> As an attempt to start a discussion, I am posting this to ask: do we all
> really agree that there should be a new standard for descriptive data
> based on XML, as a substitute for DELTA (as well as NEXUS and XDF)? Or
> should we instead just try to improve one of the existing formats?
>>>From a purely technological perspective I'm convinced that XML is an
excellent mechanism for describing structured data - which is what
much of DELTA is all about.
Standardising on something like XML means that custom parsers/parsing
routines can be eliminated, making it much easier to write software
to manipulate the information. I've already run over these issues
in my web page on XDELTA.
> As of myself, when I first read the specifications of "XDELTA", I was
under
> the impression that in some way the DELTA format as we know it would
> then become obsolete... But what of NEXUS, or XDF? Has anyone considered
> of the integration of these formats plus DELTA into a single new,
> XML-based, format for descriptive data?
:) I didn't mean to imply that, just that using XML would provide a
better underlying data format.
The reason I've been holding fire on additional work is that I believe that
a proper requirements analysis needs to be done to decide what data needs
to be captured by the standard - does DELTA meet all the current
requirements
of taxonomists? Are there other standards (e.g. NEXUS, etc) which are better
suited to some applications/data? Can these be integrated into a single
new standard (or modular standard)?
As a computer scientist rather than a taxonomist I don't feel qualified
to address these issues, as I'm not working with this data on a daily
basis.
Perhaps we should start by building a list of requirements and then
measuring DELTA, NEXUS, etc against them to see whether they meet
them. If they do - then theres no reason for change, if they don't
then it may be time for a new standard. XML is only one possible
'syntax' for such a standard, but its one which has a lot of
software support.
Note that when I refer to DELTA I refer to the data/file format
specifically and not the application software.

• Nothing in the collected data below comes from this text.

Relaxed surfaces of Cr3B7O13Br (F-43c)

Miller indices refer to the conventional cell with roughly a = 12.1 Å. A slab's termination, or an adsorbate's site, needn't be the most stable one. Unless it was free, the lattice is the bulk crystal's, which may come from another functional.

A (110) slab (28 B, 4 Br, 12 Cr and 52 O atoms), relaxed in r2SCAN+U with the first 42 atoms held:
96
Lattice="8.5853 0 0 0 12.1414 0 0 0 22.5905" pbc="T T F"
O 2.369 0.232 8.402
O 6.216 6.302 8.402
O 0.991 2.182 8.455
O 7.595 8.252 8.455
O 0 0 9.118
Cr 4.293 0 9.118
B 1.372 0.97 9.118
B 7.213 0.97 9.118
B 0 3.035 9.118
Br 4.293 3.035 9.118
O 0 6.071 9.118
Cr 4.293 6.071 9.118
B 1.372 7.041 9.118
B 7.213 7.041 9.118
B 0 9.106 9.118
Br 4.293 9.106 9.118
O 6.216 0.232 9.834
O 7.595 2.182 9.781
O 2.369 6.302 9.834
O 0.991 8.252 9.781
O 0.663 3.889 10.108
O 7.922 9.96 10.108
O 1.707 1.169 10.497
B 0 5.1 10.49
O 6.879 7.24 10.497
B 0 11.171 10.49
O 7.206 4.901 10.824
O 1.379 10.972 10.824
O 5.009 5.839 11.041
O 3.577 11.91 11.041
B 2.146 0 11.264
B 6.439 0 11.264
Cr 2.146 3.035 11.264
Cr 6.439 3.035 11.264
B 2.146 6.071 11.264
B 6.439 6.071 11.264
Cr 2.146 9.106 11.264
Cr 6.439 9.106 11.264
O 0.716 5.839 11.487
O 7.869 11.91 11.487
O 2.914 4.901 11.704
O 5.671 10.972 11.704
O 4.867 9.786 5.944
O 3.725 3.71 5.952
O 2.586 1.18 6.179
O 6 7.253 6.18
B 4.291 4.784 6.423
B 4.298 10.855 6.421
O 5.666 4.883 6.532
O 2.923 10.951 6.535
O 7.861 5.817 6.702
O 0.726 11.886 6.701
Cr 2.139 2.889 6.828
Cr 6.448 8.962 6.827
B 2.122 0.106 6.86
B 6.464 6.178 6.86
O 3.57 5.858 7.085
O 5.016 11.931 7.082
Cr 6.21 3.11 7.19
Cr 2.375 9.179 7.191
O 1.383 4.889 7.301
B 2.215 5.953 7.275
O 7.203 10.961 7.299
B 6.371 12.026 7.273
B 8.518 5.078 7.613
B 0.067 11.148 7.611
O 6.814 1.138 7.723
O 1.772 7.207 7.723
O 7.927 3.852 8.077
O 0.658 9.922 8.077
O 6.054 1.204 12.039
O 2.531 7.274 12.039
B 4.267 5.146 12.129
B 4.318 11.217 12.129
O 4.942 3.867 12.459
O 3.643 9.938 12.46
O 1.961 0.298 12.703
O 6.625 6.369 12.702
O 3.308 2.209 12.959
O 5.277 8.28 12.957
B 3.181 0.816 13.106
B 5.404 6.887 13.106
B 4.547 2.806 13.232
B 4.039 8.877 13.232
O 4.379 6.042 13.316
O 4.207 12.113 13.316
Cr 0.026 0.397 13.365
Br 0.127 3.026 13.407
Cr 8.559 6.467 13.369
Br 8.46 9.094 13.406
B 6.08 1.127 13.512
B 2.505 7.199 13.513
O 6.892 0.322 14.146
O 5.394 2.205 14.078
O 1.693 6.393 14.148
O 3.192 8.275 14.078

A (110) slab with H2O added as an adsorbate (28 B, 4 Br, 12 Cr, 2 H and 53 O atoms), relaxed in r2SCAN+U with the first 28 atoms held:
99
Lattice="8.5853 0 0 0 12.1414 0 0 0 22.5905" pbc="T T F"
O 4.867 9.786 5.944
O 3.725 3.71 5.951
O 2.586 1.18 6.178
O 6 7.253 6.179
B 4.291 4.784 6.422
B 4.298 10.855 6.42
O 5.666 4.883 6.531
O 2.923 10.951 6.534
O 7.861 5.817 6.701
O 0.726 11.886 6.7
Cr 2.139 2.889 6.827
Cr 6.448 8.962 6.826
B 2.122 0.106 6.859
B 6.464 6.178 6.859
O 3.57 5.858 7.084
O 5.016 11.931 7.081
Cr 6.21 3.11 7.189
Cr 2.375 9.179 7.19
O 1.383 4.889 7.3
B 2.215 5.953 7.274
O 7.203 10.961 7.299
B 6.371 12.026 7.273
B 8.518 5.078 7.612
B 0.067 11.148 7.61
O 6.814 1.138 7.723
O 1.772 7.207 7.723
O 7.927 3.852 8.076
O 0.658 9.922 8.076
O 2.376 0.233 8.433
O 1.012 2.181 8.434
O 6.187 6.311 8.426
O 7.565 8.26 8.421
Cr 4.257 0.193 9.083
B 7.27 0.929 9.137
B 1.517 1.074 9.115
B 0.025 3.029 9.091
O 0.13 6.021 9.133
Cr 4.306 6.178 9.13
B 7.009 7.185 9.094
Br 4.252 9.12 9.139
B 8.559 9.101 9.091
O 8.48 12.116 9.131
Br 4.331 3.041 9.182
B 1.31 6.989 9.153
O 6.157 0.278 9.815
O 7.609 2.181 9.751
O 0.962 8.25 9.753
O 2.406 6.358 9.879
O 0.683 3.875 10.091
O 7.91 9.947 10.096
B 0.044 5.144 10.398
B 8.518 11.23 10.416
O 1.74 1.223 10.511
O 6.863 7.284 10.481
O 7.242 4.91 10.771
O 1.323 11.027 10.824
O 5.036 5.807 10.99
O 3.552 11.861 10.985
B 2.111 0.006 11.238
B 6.389 0.028 11.247
B 6.46 6.05 11.186
Cr 6.566 3.029 11.326
B 2.153 6.129 11.324
Cr 2.043 9.144 11.282
Cr 2.034 3.134 11.409
O 7.796 11.918 11.437
O 0.724 5.823 11.485
Cr 6.66 9.122 11.493
O 5.638 10.946 11.66
O 2.921 4.971 11.781
B 4.267 10.941 11.766
O 5.951 1.169 12.036
B 4.302 5.194 12.132
O 2.488 7.349 12.067
O 3.616 9.923 12.391
O 4.988 3.924 12.458
O 6.674 6.368 12.634
O 1.979 0.313 12.713
O 3.27 2.333 12.918
O 5.376 8.302 12.921
B 5.454 6.946 13.045
B 3.154 0.94 13.133
B 4.549 2.892 13.226
O 4.43 6.1 13.282
Cr 0.021 6.357 13.307
Cr 8.536 0.174 13.437
O 4.233 0.249 13.515
B 5.566 0.932 13.486
Br 0.026 2.775 13.454
B 2.531 7.339 13.535
B 4.259 9.121 13.57
Br 8.557 9.588 13.581
O 6.585 0.104 14.12
O 5.383 2.246 14.05
O 3.247 8.328 14.133
O 1.67 6.532 14.159
H 6.209 11.353 14.306
O 4.939 9.965 14.495
H 4.317 10.311 15.14

A (110) slab with H2O added as an adsorbate (28 B, 4 Br, 12 Cr, 2 H and 53 O atoms), relaxed in r2SCAN+U with the first 28 atoms held:
99
Lattice="8.5853 0 0 0 12.1414 0 0 0 22.5905" pbc="T T F"
O 4.867 9.786 5.944
O 3.725 3.71 5.951
O 2.586 1.18 6.178
O 6 7.253 6.179
B 4.291 4.784 6.422
B 4.298 10.855 6.42
O 5.666 4.883 6.531
O 2.923 10.951 6.534
O 7.861 5.817 6.701
O 0.726 11.886 6.7
Cr 2.139 2.889 6.827
Cr 6.448 8.962 6.826
B 2.122 0.106 6.859
B 6.464 6.178 6.859
O 3.57 5.858 7.084
O 5.016 11.931 7.081
Cr 6.21 3.11 7.189
Cr 2.375 9.179 7.19
O 1.383 4.889 7.3
B 2.215 5.953 7.274
O 7.203 10.961 7.299
B 6.371 12.026 7.273
B 8.518 5.078 7.612
B 0.067 11.148 7.61
O 6.814 1.138 7.723
O 1.772 7.207 7.723
O 7.927 3.852 8.076
O 0.658 9.922 8.076
O 2.408 0.247 8.429
O 1.03 2.194 8.417
O 6.177 6.313 8.423
O 7.552 8.263 8.417
Cr 4.287 0.093 9.133
B 1.625 1.151 9.094
B 0.031 3.032 9.089
O 0.144 6.014 9.111
Cr 4.301 6.131 9.13
B 1.31 6.983 9.144
B 6.965 7.209 9.092
B 8.55 9.099 9.087
O 8.433 12.083 9.132
B 7.276 0.918 9.154
Br 4.346 3.043 9.181
Br 4.245 9.135 9.183
O 7.632 2.178 9.749
O 0.952 8.245 9.743
O 6.172 0.298 9.895
O 2.42 6.369 9.874
O 0.682 3.874 10.095
O 7.898 9.941 10.096
B 0.056 5.166 10.383
B 8.529 11.224 10.386
O 1.758 1.245 10.48
O 6.812 7.31 10.476
O 7.239 4.949 10.74
O 1.341 11.012 10.753
O 5.024 5.772 11.005
O 3.551 11.861 11.006
B 2.129 0 11.176
B 6.447 6.061 11.179
Cr 2.024 9.138 11.248
B 6.442 0.045 11.327
Cr 6.614 3.09 11.309
B 2.132 6.112 11.308
O 0.725 5.852 11.442
Cr 6.546 9.18 11.42
Cr 1.959 3.117 11.485
O 7.859 11.892 11.483
O 2.904 4.951 11.778
O 5.662 11.031 11.795
O 6.13 1.262 12.106
B 4.281 5.136 12.133
O 2.473 7.326 12.087
B 4.277 11.223 12.135
O 3.612 9.927 12.449
O 4.935 3.844 12.466
O 1.9 0.321 12.628
O 6.652 6.385 12.633
O 5.288 8.297 12.949
O 3.243 2.233 13.006
B 3.104 0.829 13.092
B 5.441 6.894 13.067
B 4.52 2.799 13.241
B 4.029 8.871 13.215
O 4.425 6.055 13.297
O 4.123 12.127 13.303
Cr 8.546 6.221 13.431
Cr 0.019 12.105 13.375
Br 8.541 3.45 13.487
B 2.464 7.236 13.547
Br 8.465 9.033 13.472
B 6.132 1.185 13.56
O 5.351 2.195 14.115
O 3.209 8.281 14.104
O 6.906 0.35 14.213
O 1.69 6.406 14.2
O 0.676 12.124 15.36
H 0.885 11.24 15.685
H 8.406 0.228 15.751

A (110) slab with H2O added as an adsorbate (28 B, 4 Br, 12 Cr, 2 H and 53 O atoms), relaxed in r2SCAN+U with the first 28 atoms held:
99
Lattice="8.5853 0 0 0 12.1414 0 0 0 22.5905" pbc="T T F"
O 6.892 0.322 5.945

These should be
evaluated separately.
So, what do people see as the basic requirements for this kind
of format?
- ease of use (i.e. authoring)
- ease of processing (parsing, validating, reading, converting)
- ease of sharing (i.e. distribution)
- open-ness (i.e. proprietary/non-proprietary)
- ease of extensibility (i.e. ability to add more information cleanly at a
later
data)
- internationalization
- un-abiguity of data representation
- unlimited size of data sets? (i.e. any limitation on character names,
lengths, item names, numbers, etc)
What types of data need to be modelled by the format? (this can
be a post-requirements gathering step, but some consideration needs
to be given early on to measure the 'success' of the current
formats)
- what types of characters? (real, integer, text, etc)
- what types of data (text, images, other formats?)
Just some thoughts.
L.